When I looked back at my mule it was like he was one of these here spy-glasses and I could look at him standing there and see all the broad land and my house sweated outen it like it was the more the sweat, the broader the land; the more the sweat, the tighter the house because it would take a tight house for Cora, to hold Cora like a jar of milk in the spring; you’ve got to have a tight jar or you’ll need a powerful spring, so if you have a big spring, why then you have the incentive to have tight, wellmade jars, because it is your milk, sour or not, because you would rather have milk that will sour than to have milk that won’t, because you are a man.

I don’t think Bill was drinking milk when he wrote that.

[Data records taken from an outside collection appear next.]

Calculated properties

HSE06 run on Co2PdNi (space group P-6m2), (11-20) surface, 3.8 Å film (remark: doubtful: it includes the strain energy of another functional's geometry) finished: surface energy per unit area = 1.20 J/m^2
LDA run on Ba2Ta2O7 (space group C2/m), (110) surface, 18.6 Å film finished: ionization energy = 6.37 eV
r2SCAN run on Ti₂HfSiO₈ (space group Imm2, No. 44), (010) surface, 9.7 Å thick finished: ionization energy = 7.19 eV
HSE06 run on PdPtCo₂ (space group P4/mmm, No. 123), (110) surface, 9.3 Å thick finished: calculated energy gap = 0.00 eV
r2SCAN run on SnGe2Si3N8 (space group R3m), neutral Ge-on-Si antisite, 28-atom cell, from the pure elements finished: formation energy = 2.61 eV
r2SCAN run on SiO₂ (silica) (space group C2/m, No. 12), Ag atom occupying a Si lattice site (Ag_Si) (site 2 of 3), 1-in-12 replacement finished: net spin magnetization integrated over the cell = 1 μ_B, largest on-site spin moment = 0.322 μ_B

The Library of America publishes Faulkners four to the volume, and I would gladly have plowed through Sanctuary, Light in August, and Pylon—except perhaps for the prospect of having to try to write something about them afterwards. I’ve noticed a spate of Faulker articles in recent weeks—John Jeremiah Sullivan (see the previous entry in this blog) wrote a piece about Absalom Absalom for the New York Times Magazine and the Daily Beast proclaimed Light in AugustFaulkner’s Great American Novel”. There was an Oprah selection and there are rumors of an HBO miniseries. It’s reassuring that America has retained a taste for the ornery old cuss.